Get our pre-trained checkpoints from here.
To fine-tune our pre-trained ConViT-Base with single-node training, run the following on 1 node with 8 GPUs:
cd /PATH/TO/ROOT/DIR
CURDIR='/PATH/TO/ROOT/DIR'
export PYTHONPATH="$PYTHONPATH:$CURDIR"
DATA_PATH='/PATH/TO/IMAGENET'
GPUS=8
OUTPUT_DIR='/PATH/TO/OUTPUT/DIR'
MODEL_PATH="/PATH/TO/PRETRAIN/WEIGHTS"
OMP_NUM_THREADS=1 python -m torch.distributed.launch --nproc_per_node=${GPUS} main_finetune.py \
--batch_size 128 \
--model convit_base_patch16 \
--finetune ${MODEL_PATH} \
--epochs 100 \
--blr 5e-4 --layer_decay 0.65 --drop_path 0.1 \
--weight_decay 0.05 --reprob 0.25 --mixup 0.8 --cutmix 1.0 \
--dist_eval --data_path ${DATA_PATH} --output_dir ${OUTPUT_DIR}To train ConViT-Large, set --model convit_large_patch16, --layer_decay 0.75, and --drop_path 0.2. It is sufficient to train 50 epochs --epochs 50.

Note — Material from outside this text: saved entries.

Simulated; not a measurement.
{"formula": "Tl3Pu3TiS8", "space_group": "R-3m", "property": "refractive index and optical absorption", "method": {"name": "r²SCAN+rVV10 by independent particles, moved to HSE06's gap, without excitons, local fields, phonons or spin–orbit coupling", "program": "dft", "known_error": "In our test on PbTe, whose gap spin–orbit coupling nearly closes, this method falsely made it a solar cell of 28% efficiency."}, "notes": ["Spin–orbit coupling, which is left out, splits a partly filled f shell, and may change the gap and this spectrum markedly.", "The onsets share the error of HSE06's gap. We have no test on such magnets, and in our tests on four magnetic dioxides of actinides HSE06 missed the measured gap by 0.3 eV on average.", "The remaining notes are on the crystal's structure and ground state.", "A partly filled 5f shell has several states in r²SCAN, and a calculation can end in one that is up to 0.1 eV per atom above the lowest, with another gap and another ranking of the magnetic orders.", "r²SCAN puts the filled 5f levels of plutonium too high and the empty ones too low, so the real gap may be much wider than r²SCAN's.", "With spin–orbit coupling a gap in r²SCAN+rVV10 is usually too narrow, so it needn't be nearer the real one than the gap without.", "r²SCAN+rVV10 can choose the wrong magnetic order, or give one to a crystal that really has none."], "caution": "Some of these results are doubtful; see the notes after them.", "structure": {"cell": {"a": 7.928, "c": 22.257}, "sites": [["Tl", "9d", 0.5, 0, 0.5], ["Pu", "9e", 0.5, 0, 0], ["Ti", "3a", 0, 0, 0], ["S", "6c", 0, 0, 0.2649], ["S", "18h", 0.1504, 0.8496, 0.0628]], "relaxed_in": "r²SCAN+rVV10", "starting_structure": "a calculated one from the Alexandria database"}, "values": {"refractive_index_at_long_wavelengths": 2.86, "electronic_permittivity": 8.18, "refractive_index_at_589_nm": 3.19, "refractive_index_at_589_nm_by_polarisation": {"across c": 3.34, "along c": 2.89}, "birefringence_at_long_wavelengths": 0.384, "birefringence_at_589_nm": 0.449, "abbe_number": null, "onset_of_direct_absorption_at_1_per_μm_eV": 1.38, "onset_above_band_gap_eV": 0.04, "onset_of_direct_absorption_at_10_per_μm_eV": 1.65, "direct_absorption_at_589_nm_per_μm": 12, "efficiency_of_an_ideal_solar_cell_0.5_μm_thick_by_direct_absorption_percent": 32.6}, "ground_state": {"method": "r²SCAN+rVV10", "program": "dft", "energy_above_hull_meV_per_atom": 41, "magnetic_order": "antiferromagnetic"}, "notes_on_the_results": {"notes": ["Spin–orbit coupling takes much of r²SCAN+rVV10's gap, so this spectrum, which lacks it, may be far from the real one.", "Every transition is moved up by 1.14 eV, which makes the least direct gap 1.34 eV, as in HSE06. That is also its band gap.", "The transition across r²SCAN+rVV10's least direct gap is forbidden or nearly so: its Kane energy 2|p|²/m is under 0.01 eV. The first transition at that point whose mean Kane energy is 1 eV or more lies 1.95 eV higher.", "Some polarisation reaches 1 per μm at 1.38 eV, and at 1.95 eV all of them do, a spread of 0.58 eV. By axis, it is first reached at 1.38 eV across c and 1.95 eV along c.", "Up to 8 eV, the mean ε₂, smoothed by 0.1 eV, has peaks of 4.3 at 1.7 eV, 4.3 at 2.2 eV, 5.6 at 3.7 eV and 9.5 at 5.8 eV.", "Light of 589 nm lies above the direct gap, so the index there is the real part of a complex one, which we haven't tested and which can change fast with the wavelength. The mean index doesn't rise from 656 nm to 486, where it is 2.89 and 2.80, so it has no Abbe number.", "Sunlight (AM1.5G) offers 34.9 mA/cm² above the band gap of 1.34 eV, of which a film 500 nm thick on a mirror, with no reflection at its front, absorbs 33.7. With only the radiative loss of a perfect absorber with that gap, a film's efficiency would be 32.6%. That is as uncertain as the absorption near the edge.", "The shift exceeds the gap that it corrects, so the strength of the absorption near the edge is uncertain. Where that absorption is strong, the index is uncertain too, even at long wavelengths. In a magnet one shift for all transitions is crude, and those within an ion's own shell, which colour many such crystals, are missing. With Tl and Pu, spin–orbit coupling could lower the edge by anything from almost nothing to about 1.2 eV, and no value from this spectrum is corrected for that. If p, d or f levels of Tl and Pu form a band edge, spin–orbit coupling mixes them, which can brighten a weak or forbidden transition, though not one that parity forbids, and can shrink the spread between polarisations. r²SCAN+rVV10 misplaces the f levels of Pu, so the transitions from or to them are unreliable.", "The remaining notes are on the crystal's structure and ground state.", "The ground state's moments on plutonium are the spins alone, without the orbital moments that spin–orbit coupling brings. The real moments on plutonium, and their order, may be quite different, or they may vanish."]}, "run_times": {"this_property": ["HSE06 single point with band energies, 2 runs (30 atoms, 16 k-points, bands at 2 k-points, spin-polarised): 14 to 15 min each on 32 vCPUs (Intel Xeon).", "PBEsol+U single point, 2 runs (30 atoms, 4 k-points, spin-polarised): 27 to 92 s each on 4 vCPUs (Intel Xeon).", "PBEsol+U search for the lowest filling of the orbitals (30 atoms, 4 k-points, spin-polarised, light settings): 5.5 min on 4 vCPUs (Intel Xeon).", "r²SCAN+rVV10 single point with independent-particle optics, 2 runs (30 atoms, 200 k-points, spin-polarised): 5.6 min (1 k-point for the optics, 120 empty bands) and 60 min (226 empty bands, k·p interpolation between the k-points) on 16 vCPUs.", "Together these used 33 vCPU-hours."]}}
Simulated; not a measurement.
{"formula": "Lu6CoBr10", "space_group": "P-1", "property": "relaxed structure and formation energy", "method": {"name": "r²SCAN+rVV10", "program": "dft"}, "notes": ["A learned potential took the relaxation's first steps, and DFT finished it. No distortion of lower symmetry was looked for, except any that an order of spins or orbitals brings, so the crystal may be unstable against one.", "The hull is built from a list of measured and predicted phases of these elements, in the same method. Most of those were relaxed by a learned potential and then loosely by DFT, which in a few left the potential's cell as it was.", "In our tests the cohesive energies of 22 transition metals missed by 0.4 eV per atom on average, and a compound carries its elements' errors in proportion.", "A label such as Lu1 counts that element's sites, in the structure's order.", "Our list of phases has no other structure of this formula, so none was compared.", "r²SCAN+rVV10 can choose the wrong magnetic order, or give one to a crystal that really has none."], "caution": "Some of these results are doubtful; see the notes after them.", "values": {"formation_energy_eV_per_atom": -1.668, "energy_above_hull_meV_per_atom": 7, "cohesive_energy_eV_per_atom": 4.45, "band_gap_eV": 0.24, "gap_is_direct": false, "least_direct_gap_eV": 0.29, "density_g_per_cm3": 6.54, "volume_Å3_per_atom": 28.49, "magnetic_order": "ferromagnetic", "kind_of_order_is_decided_in_this_method": false, "net_moment_μB_per_formula_unit": 1.0, "dimensions_of_bonding": 3, "is_polar": false, "nearest_neighbours_Å": {"Lu–Co": 2.44, "Lu–Br": 2.73}, "neighbours": {"Lu1, Lu2 and Lu3": "1 Co at 2.44 to 2.55 Å, 5 Br at 2.73 to 2.97 Å and 4 Lu at 3.46 to 3.64 Å", "Co": "6 Lu (2 at 2.44, 2 at 2.53 and 2 at 2.55 Å) [octahedron]", "Br1, Br2 and Br3": "3 Lu at 2.84 to 2.97 Å", "Br4": "2 Lu at 2.73 and 2.77 Å (78° apart)", "Br5": "4 Lu (1 at 2.92, 1 at 2.93 and 2 at 2.94 Å)"}, "lowest_mixture_of_other_formulas": [{"formula": "Lu7CoBr12", "space_group": "R-3", "share_of_atoms": 0.963, "formation_energy_eV_per_atom": -1.704, "structure_is_by_analogy": true}, {"formula": "LuCoBr", "space_group": "P-3m1", "share_of_atoms": 0.032, "formation_energy_eV_per_atom": -1.067, "structure_is_from": "Alexandria"}, {"formula": "Lu", "share_of_atoms": 0.005}], "energy_above_that_mixture_meV_per_atom": 7}, "structure": {"cell": {"a": 7.051, "b": 8.714, "c": 8.835, "alpha": 108.14, "beta": 97.22, "gamma": 105.37}, "sites": [["Lu", "2i", 0.0288, 0.7136, 0.9145], ["Lu", "2i", 0.1183, 0.0433, 0.7531], ["Lu", "2i", 0.3596, 0.1336, 0.1749], ["Co", "1a", 0, 0, 0], ["Br", "2i", 0.0878, 0.3755, 0.8202], ["Br", "2i", 0.2104, 0.7347, 0.6465], ["Br", "2i", 0.2646, 0.0912, 0.4681], ["Br", "2i", 0.3571, 0.462, 0.2779], ["Br", "2i", 0.4498, 0.8133, 0.0905]], "relaxed_in": "r²SCAN+rVV10", "before_relaxation": {"source": "a guess, made by putting other elements into another crystal's structure, and relaxing or resizing it with learned potentials", "space_group": "P-1", "cell": {"a": 7.102, "b": 8.829, "c": 8.869, "alpha": 107.58, "beta": 96.87, "gamma": 105}, "sites": [["Lu", "2i", 0.0339, 0.7124, 0.9119], ["Lu", "2i", 0.1197, 0.0456, 0.7613], ["Lu", "2i", 0.3471, 0.1309, 0.173], ["Co", "1a", 0, 0, 0], ["Br", "2i", 0.0903, 0.3749, 0.8248], ["Br", "2i", 0.2265, 0.7455, 0.6536], ["Br", "2i", 0.2527, 0.0882, 0.4631], ["Br", "2i", 0.3441, 0.4551, 0.2791], ["Br", "2i", 0.4542, 0.8168, 0.0895]]}}, "notes_on_the_results": {"notes": ["Through its 5 Br, Lu1 shares edges with 2 Lu, and corners with 6 Lu (Lu–Br–Lu 76 to 174°). Through its 5 Br, Lu2 shares edges with 2 Lu, and corners with 7 Lu (Lu–Br–Lu 76 to 174°). Through its 5 Br, Lu3 shares edges with 3 Lu, and corners with 5 Lu (Lu–Br–Lu 76 to 173°). That count leaves out Co.", "The formation energy is relative to hcp Lu (ferromagnetic in r²SCAN+rVV10, unlike the real metal; the moments lower that metal by about 25 meV per Lu atom), ferromagnetic fcc Co (lower in r²SCAN+rVV10 than its usual form) and solid Br₂.", "The magnetic order is undecided, since the lowest states are too close to rank with confidence.", "The gap depends on the order: in r²SCAN+rVV10 and on the same k-points, another state, with opposed spins and no net moment, has a gap that is 0.12 eV wider.", "The band gap is indirect, from a point near k = (0.43, −0.17, 0) to a point near k = (−0.25, 0.27, 0.13). At their nearest, the two edges' k-points lie 0.26 Å⁻¹ apart. Both edges of the gap belong to the minority spin. The least direct gap within one spin lies at a point near k = (−0.34, 0.19, 0.01). Here k is in the reciprocal axes of the conventional cell.", "In r²SCAN+rVV10, a gap as narrow as this crystal's is often half the real one, or less."], "on_the_method": {"known_error": "On compounds with a large volume per atom in our tests, it missed measured formation enthalpies by 0.06 eV per atom and volumes by 1.7% on average. Its competing phases and elements may have used any of our builds. Put on one zero, their energies agreed within 0.13 meV per atom in nine of ten, but about one magnetic run in fifty ended in another state."}}, "run_times": {"relaxation_and_ground_state": ["The learned potential PET-OMat, first guess at the structure, which DFT may not use (17 atoms): 9 s on 4 vCPUs (AMD EPYC).", "r²SCAN+rVV10 single point, 27 runs: from 7 s (17 atoms, 36 k-points, light settings) to 78 s (17 atoms, 96 k-points, spin-polarised) on 16 vCPUs, summing to 14 min.", "r²SCAN+rVV10 relaxation (17 atoms, 96 k-points, spin-polarised, 7 steps): 2.6 min on 16 vCPUs (Intel Xeon).", "r²SCAN+rVV10 single point with band energies, 3 runs (17 atoms, 96 k-points, spin-polarised): from 79 s (bands at 30 k-points) to 2.5 min (bands at 75 k-points) on 16 vCPUs (Intel Xeon), summing to 5.6 min.", "Together these used 6.0 vCPU-hours."]}}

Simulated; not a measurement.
{"formula": "Sb8Se3S9", "space_group": "P-1", "property": "vacancy", "of": {"defect": "Sb vacancy", "site": ["Sb", "2i", 0.113, 0.3342, 0.9701], "charge": 0}, "method": {"name": "r²SCAN+rVV10 supercell, relaxed in a fixed cell", "program": "dft", "known_error": "In 25 pure metals the vacancy's energy was 0.3 eV from the measured one on average and up to 1.1 eV off, and five vacancies other than O's in compounds with a gap were 0.2 to 1.1 eV too low; no alloy or metallic compound was checked, and of magnetic compounds only two oxides, whose O vacancies were 0.3 and 0.9 eV too high."}, "notes": ["Those differ slightly, which adds to the error of any difference between the runs, and can by itself fail a check.", "It is in a supercell of 80 atoms that repeats every 12.2 Å.", "In the compound the chemical potential of Sb is at most its element's, and wherever it is lower, the vacancy costs less by as much.", "Only the neutral defect was calculated, though in a crystal with a gap a charged one may cost less.", "An element's sites are numbered in the order in which the structure lists them.", "The values leave out spin–orbit coupling.", "The remaining notes are on the crystal's structure and ground state.", "The gap in r²SCAN+rVV10 is typically 20 to 30% too narrow, by our tests."], "values": {"formation_energy_with_its_atom_put_in_its_element_eV": 2.22, "the_same_with_no_atom_moved_eV": 3.73, "element_as": "rhombohedral Sb (space group R-3m)", "change_of_net_moment_muB": 1.0}, "structure": {"cell": {"a": 7.746, "b": 11.295, "c": 12.222, "alpha": 90.31, "beta": 108.35, "gamma": 90}, "sites": [["Sb", "2i", 0.0511, 0.4671, 0.3536], ["Sb", "2i", 0.113, 0.3342, 0.9701], ["Sb", "2i", 0.1396, 0.8228, 0.5312], ["Sb", "2i", 0.2049, 0.96, 0.1508], ["Sb", "2i", 0.3083, 0.0334, 0.8532], ["Sb", "2i", 0.3606, 0.168, 0.473], ["Sb", "2i", 0.3928, 0.6721, 0.0293], ["Sb", "2i", 0.4448, 0.5336, 0.6462], ["Se", "2i", 0.0186, 0.1958, 0.7832], ["Se", "2i", 0.0961, 0.8691, 0.944], ["Se", "2i", 0.2711, 0.3048, 0.2863], ["S", "2i", 0.0633, 0.0613, 0.3783], ["S", "2i", 0.1461, 0.3757, 0.5458], ["S", "2i", 0.187, 0.5591, 0.1204], ["S", "2i", 0.2284, 0.6893, 0.7044], ["S", "2i", 0.3143, 0.4431, 0.8739], ["S", "2i", 0.3492, 0.6203, 0.4515], ["S", "2i", 0.3983, 0.1231, 0.0468], ["S", "2i", 0.4345, 0.9414, 0.6212], ["S", "2i", 0.4776, 0.8063, 0.2051]], "relaxed_in": "r²SCAN+rVV10", "starting_structure": "an ordered model of a disordered alloy, made by putting other elements into a structure from the Materials Project or the Crystallography Open Database and relaxing it with the learned potential PET-OMat"}, "ground_state": {"method": "r²SCAN+rVV10", "program": "dft", "energy_above_hull_meV_per_atom": 4, "magnetic_order": "none"}, "notes_on_the_results": {"notes": ["Of the sites that DFT relaxed, the cheapest is Sb2.", "Relaxing moves the nearest atoms: 2 S by between 0.80 Å inwards and 0.25 Å outwards; 1 Se by 0.09 Å inwards. The distances that shorten by 0.4 Å or more, to under 3.6 Å, are 1 S–Se from 3.56 to 2.14 Å, 2 S–Sb from 3.10 to 2.56 Å and 1 S–S from 4.14 to 3.54 Å. One further Sb atom moves by 0.7 Å.", "The crystal's gap in r²SCAN+rVV10 is 1.31 eV, and the vacancy leaves 1.0 empty states about 0.2 eV above the valence band.", "A learned potential (PET-OMat) gave DFT its first guesses. It also pushed the atoms around this vacancy to look for other minima, and the lowest that it reached in that way led DFT to the form that counts. Such a search can miss a still lower one. 12 further starting structures for DFT, on three of the sites, had a new bond between two of the vacancy's anions. Those gave no clearly lower form. Also relaxed: Sb4 from its first guess, 0.01 eV higher (its largest move is Se's 1.92 Å and its shortest new contact is Se–Se at 2.34 Å); Sb3 from a pushed guess, 0.03 eV higher (its largest move is S's 1.37 Å and its shortest new contact is S–S at 2.07 Å); Sb6 from a pushed guess, 0.05 eV higher (its largest move is S's 1.27 Å and its shortest new contact is S–Se at 2.21 Å); Sb4 from a starting structure with bonded anions, 0.11 eV higher; Sb8, 0.12 eV higher; Sb2 from a starting structure with bonded anions, 0.14 eV higher; Sb7 from a pushed guess, 0.15 eV higher; Sb5 from a pushed guess, 0.15 eV higher; Sb3 from a starting structure with bonded anions, 0.17 eV higher; Sb1, 0.18 eV higher; Sb2 from a starting structure with bonded anions, 0.22 eV higher; Sb3 from a starting structure with bonded anions, 0.25 eV higher; and 11 more."]}, "run_times": {"this_property": ["The learned potential PET-OMat, relaxations of a supercell with a vacancy (79 atoms, 8 defect positions): 2.2 min on 16 vCPUs (Intel Xeon).", "r²SCAN+rVV10 relaxation in a fixed cell, 58 runs (8 k-points): from 1.9 min (79 atoms, 7 steps) to 10 min (79 atoms, spin-polarised, 16 steps) on 16 vCPUs, summing to 4.1 h.", "r²SCAN+rVV10 single point, 90 runs: from 24 s (40 atoms, 16 k-points) to 3.8 min (79 atoms, 8 k-points, spin-polarised) on 16 vCPUs (AMD EPYC), summing to 2.8 h.", "r²SCAN+rVV10 single point (79 atoms, 8 k-points, spin-polarised): 11 min on 16 vCPUs (AMD EPYC).", "Together these used 114 vCPU-hours.", "Its runs, timed or not, include those on the perfect crystal, but not any shared ones behind its element's energy."]}}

Run the following on 1 nodes with 8 GPUs each:
cd /PATH/TO/ROOT/DIR
CURDIR='/PATH/TO/ROOT/DIR'
export PYTHONPATH="$PYTHONPATH:$CURDIR"
DATA_PATH='/PATH/TO/IMAGENET'
GPUS=8
OUTPUT_DIR='/PATH/TO/OUTPUT/DIR'
MODEL_PATH="/PATH/TO/PRETRAIN/WEIGHTS"
OMP_NUM_THREADS=1 python -m torch.distributed.launch --nproc_per_node=${GPUS} main_linprobe.py \
--batch_size 512 \
--model convit_base_patch16 \
--global_pool \
--finetune ${MODEL_PATH} \
--epochs 90 \
--blr 0.1 --weight_decay 0.0 \
--dist_eval --data_path ${DATA_PATH} --output_dir ${OUTPUT_DIR}To train ConViT-Large, set --model convit_large_patch16 and --blr 0.05. It is sufficient to train 50 epochs --epochs 50.